Question

How do you solve $2a + 9 = 4a - 19$?

Answer 1

Hint: Here we are given a simple equation and asked to solve for the variable `$a$’. We need to rearrange or alter the given equation. Firstly, we have to separate the variables from the constant terms (numbers) by transferring it to the other side. We need to make sure that terms containing $a$ as variables must be on one side of the equation and the constant terms must be on the other side. Then we solve the given problem by using the basic mathematical operations and transferring methods for solving the equation.

Complete step-by-step solution:
Here we have given the equation $2a + 9 = 4a - 19$ ……(1)
Now we reorder the terms on L.H.S. we get,
$ \Rightarrow 9 + 2a = 4a – 19$
Now we reorder the terms on R.H.S. we get,
$ \Rightarrow 9 + 2a = - 19 + 4a$
Now we solve the equation $9 + 2a = - 19 + 4a$ ……(2)
Solving for the variable ‘$a$’.
Here first we have to transfer all the terms containing $a$ to the R.H.S. of the equation.
When transferring any variable or number to the other side, the sign of the same will be changed to its opposite sign.
So transferring the terms containing $a$ to the other side, we get,
$ \Rightarrow 9 = - 19 + 4a - 2a$
Combine the like terms, $4a - 2a = 2a$
$\therefore $ We get, $9 = - 19 + 2a$
Now transfer the constant terms to the L.H.S. of the equation, so we obtain,
$ \Rightarrow 9 + 19 = 2a$
$ \Rightarrow 28 = 2a$
Now transferring the number 2 to the L.H.S. we get,
$\dfrac{{28}}{2} = a$
$ \Rightarrow a = 14$.
Here we are dividing by 2 on the L.H.S. because in the R.H.S. 2 was multiplied to the variable $a$ and so in order to find $a$ we need to divide the L.H.S. by 2.
Hence we get $a = 14$.
Now to verify whether the obtained value of $a$ satisfies the given equation $2a + 9 = 4a - 19$, we substitute $a = 14$ in the equation and we must obtain L.H.S. is equal to R.H.S.
Substituting $a = 14$ in $2a + 9 = 4a - 19$ we get,
$ \Rightarrow 2(14) + 9 = 4(14) - 19$
$ \Rightarrow 28 + 9 = 56 - 19$
$ \Rightarrow 37 = 37$
Hence L.H.S. is equal to R.H.S.
Therefore, the required value of $a$ is, $a = 14$.

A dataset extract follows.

Simulation summary

Calculations on SrPt3Ag2 [P6/mmm, No. 191] with DFT-PBEsol (remark: without LO-TO splitting) yield an ω_max(Γ) of 221 cm^-1.

With PET-OMat-S (machine-learned potential), we obtain for Au2In2PdSb [R3m] (remark: without LO-TO splitting) an ω_max(Γ) of 152 cm^-1.

With r²SCAN+D3(BJ), we obtain for Pt3S2Se2Te2 [P3m1, No. 156] (remark: without LO-TO splitting) an ω_max(Γ) of 295 cm^-1.

With DFT (r2SCAN), we obtain for lithium hexafluorostannate (Li2SnF6) [P-31m, No. 162] (remark: without LO-TO splitting) an ω_max(Γ) of 572 cm^-1.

Note: If the question is given in the form of MCQ , we can directly apply the values of $a$ mentioned. If the equation satisfies the value of $a$, then it is the required solution for the given problem.
We need to be careful while taking the terms to the other side. When transferring any variable or number to the other side, the sign of the same will be changed to its opposite sign.
It is important to know the following basic facts.
An equation remains unchanged or undisturbed if it satisfies the following conditions.
(1) If L.H.S. and R.H.S. are interchanged.
(2) If the same number is added on both sides of the equation.
(3) If the same number is subtracted on both sides of the equation.
(4) When both L.H.S. and R.H.S. are multiplied by the same number.
(5) When both L.H.S. and R.H.S. are divided by the same number.